Our culture has long given more legitimacy and credence to more tangible forms of harm: We take physical abuse seriously but dismiss emotional abuse as all in the victim’s head; we devote resources to physical health but treat mental health as inconsequential. The way online abuse unfolds can look very different from traditional ideas about abuse too: Our lives on the Internet exist more in our minds than they do in any physical place, and the trauma we experience there tends to be psychological and silent.
That’s not to say that online threats can’t develop into “real world” intimidation or harm. Park, for example, describes being followed into a club by stalkers who had spent days photographing her around the city. But online harassment is often an intangible experience, and therein lies so much of its terror. That tweet from someone saying he knows where you live and he’s coming to rape you is probably full of crap, but you can’t ever really be sure.
It’s awkwardly compelling to watch a show try to filter this experience through the familiar lens of true crime re-enactments. How do you depict the abuses and crimes that take place online without simply scrolling through screenshots of profane tweets and obscene emails? How do you re-enact crimes (or, sure, less criminal forms of bad behavior) when you can almost never see the criminal? And how do you dramatize harm to a victim when it truly is in her head—without minimizing the real damage one’s mind can suffer from abuse?

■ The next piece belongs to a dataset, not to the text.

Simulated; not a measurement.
{"formula": "WO(P2O7)", "space_group": "Pnma", "property": "one free layer's structure and bands, and the energy to peel it off the crystal", "method": {"name": "r²SCAN+rVV10, with HSE06 for the gap that is marked so", "program": "dft", "known_error": "In our tests its exfoliation energies lay within the wide scatter of measurements for three crystals and 35% under the one measurement for a fourth, the gaps of 11 monolayers were on average a fifth narrower than tunnelling spectra give on a substrate (which itself narrows them), and the ionisation energies of three dichalcogenides were within 0.15 eV of the usual values on a substrate, so that with the narrow gaps their affinities came out 0.4 to 0.6 eV too large, while wide-gap BN's ionisation energy was 1.5 eV too small. Those tests were all without HSE06."}, "notes": ["The layer's other figures leave out spin–orbit coupling.", "The shortest contact between the crystal's layers is O–O.", "The layer was relaxed with about 14 Å of vacuum between its images, keeping its symmetry, and wasn't tested for distortions or unstable vibrations. Its cell is converged to about 0.3% by its stress, with any steps made between relaxations in fixed cells.", "The space group and the ground state are the bulk crystal's, as are the sizes of the errors in the later notes, though their warnings about the method hold for the layer too.", "The remaining notes are on the crystal's structure and ground state.", "A real form can lie above another if it is made at high pressure or temperature. DFT can also misrank two forms, as r²SCAN puts rutile above anatase, and hcp Co above bcc.", "The gap in r²SCAN+rVV10 is typically 20 to 30% too narrow, by our tests."], "caution": "Some of these results are doubtful; see the notes after them.", "structure": {"free_layer": {"layer_group_in_its_standard_setting": "pm2_1n", "cell": {"a": 5.181, "b": 6.56, "gamma": 90.0}, "columns": ["element", "x", "y", "height_Å"], "atoms": [["W", 0.0, 0.0304, -2.001], ["W", 0.5, 0.5304, 2.001], ["P", 0.5, 0.3026, -2.836], ["P", 0.5, 0.692, -1.406], ["P", 0.0, 0.192, 1.406], ["P", 0.0, 0.8026, 2.836], ["O", 0.5, 0.2387, -4.219], ["O", 0.0, 0.9893, -3.652], ["O", 0.5, 0.5457, -2.662], ["O", 0.2631, 0.2352, -1.95], ["O", 0.7369, 0.2352, -1.95], ["O", 0.2609, 0.8254, -1.56], ["O", 0.7391, 0.8254, -1.56], ["O", 0.5, 0.5709, -0.15], ["O", 0.0, 0.0709, 0.15], ["O", 0.2391, 0.3254, 1.56], ["O", 0.7609, 0.3254, 1.56], ["O", 0.2369, 0.7352, 1.95], ["O", 0.7631, 0.7352, 1.95], ["O", 0.0, 0.0457, 2.662], ["O", 0.5, 0.4893, 3.652], ["O", 0.0, 0.7387, 4.219]], "relaxed_in": "r²SCAN+rVV10"}, "bulk_crystal": {"cell": {"a": 16.354, "b": 5.164, "c": 6.64}, "sites": [["W", "4c", 0.1254, 0.25, 0.1158], ["P", "4c", 0.3333, 0.25, 0.2854], ["P", "4c", 0.4254, 0.25, 0.9001], ["O", "4c", 0.0131, 0.25, 0.6371], ["O", "4c", 0.0243, 0.25, 0.0697], ["O", "4c", 0.2546, 0.25, 0.173], ["O", "4c", 0.4065, 0.25, 0.134], ["O", "8d", 0.1248, 0.5143, 0.318], ["O", "8d", 0.1556, 0.5104, 0.9171]], "relaxed_in": "r²SCAN+rVV10", "starting_structure": "a calculated one from the Materials Project"}}, "values": {"exfoliation_energy_meV_per_Å2": 36.6, "exfoliation_energy_meV_per_atom": 57, "layer_band_gap_eV": 2.5, "layer_gap_is_direct": true, "layer_valence_top_at": "Γ", "layer_conduction_bottom_at": "Γ", "layer_band_gap_hse06_eV": 3.62, "layer_band_gap_with_spin_orbit_eV": 2.48, "layer_ionisation_energy_eV": 9.69, "layer_electron_affinity_eV": 7.19, "layer_magnetic_order": "none", "layer_thickness_between_outermost_nuclei_Å": 8.44, "layer_strain_when_freed_percent": {"least": -1.2, "greatest": 0.3}, "layer_spacing_in_the_crystal_Å": 8.18, "shortest_contact_between_layers_Å": 2.75}, "ground_state": {"method": "r²SCAN+rVV10", "program": "dft", "energy_above_hull_meV_per_atom": 14, "magnetic_order": "none"}, "notes_on_the_results": {"notes": ["Where the edges lie is less sure than the gap, since other valleys may come close.", "In HSE06, by the DFT code, at the same positions and without spin–orbit coupling, the layer's gap is 3.62 eV, direct or nearly so. The crystal's gap in HSE06 is 3.64 eV.", "In the DFT code's r²SCAN+rVV10, the layer's gap is 2.48 eV with spin–orbit coupling and 2.50 eV without.", "The remaining notes are on the crystal's structure and ground state.", "The crystal lies 14 meV per atom above another structure of this formula, one from the Materials Project in space group C2/m."]}, "run_times": {"this_property": ["r²SCAN+rVV10 single point, 3 runs (44 atoms, 40 k-points): 16 to 18 s each on 16 vCPUs (AMD EPYC), summing to 50 s.", "r²SCAN+rVV10 single point, 3 runs (22 atoms, cell with vacuum): from 33 s (12 k-points) to 42 s (20 k-points) on 4 vCPUs (AMD EPYC), summing to 1.9 min.", "r²SCAN+rVV10 relaxation in a fixed cell, 4 runs (22 atoms, 20 k-points, cell with vacuum): from 21 s (8 steps) to 25 s (9 steps) on 16 vCPUs (AMD EPYC), summing to 94 s.", "r²SCAN+rVV10 single point with band energies, 4 runs (22 atoms, cell with vacuum): from 14 s (20 k-points, bands at 8 k-points) to 29 s (20 k-points, bands at 43 k-points) on 16 vCPUs (AMD EPYC), summing to 84 s.", "HSE06 single point with band energies (22 atoms, 18 k-points, bands at 1 k-point, cell with vacuum): 44 s on 32 vCPUs (AMD EPYC).", "HSE06 single point (44 atoms, 18 k-points): 24 s on 32 vCPUs (AMD EPYC).", "r²SCAN+rVV10+SOC single point with band energies (22 atoms, 12 k-points, bands at 11 k-points, cell with vacuum): 48 s on 16 vCPUs (AMD EPYC).", "Together these used 2.0 vCPU-hours."]}}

There’s a moment in Park’s story when she receives a series of texts from someone who claims to be an ex-military sniper: “I’m outside your house, I have a target on you.” We see an actor playing Park read the message on her phone and pace in front of the window, and then we cut to a man dressed in black, locking and loading a rifle across the street. Yup, it’s the sniper.
Strictly speaking, I would guess that there was not actually a sniper there, and one could argue that this makes the re-enactment somewhat less than honest. But it also demonstrates an emotional truth about the experience of harassment that can be difficult to grasp if you haven’t been a target. It’s not that you’re sure that every typo-ridden threat is real; it’s that you’re forever unsure.
Maybe it’s a 14-year-old keyboard hero sending death threats from his mom’s basement, or maybe it really is a disgruntled sharpshooter. Maybe that 14-year-old keyboard hero will, one day, turn into a disgruntled sharpshooter. You can’t know, and that’s what gives anyone with a Twitter account the power to terrorize. Especially when we all carry the Internet with us, threats can start to feel like a miasma that follows you everywhere you go. Or maybe a quantum analogy is best: You are always simultaneously in danger and out of danger, always in both states, and always in neither. The Internet Ruined My Life may deliver that message in an envelope of highly processed kitsch, but it’s still oddly satisfying to see the kinds of crimes many dismiss as imaginary treated with the same overripe seriousness that a murder or an abduction receives on true crime TV.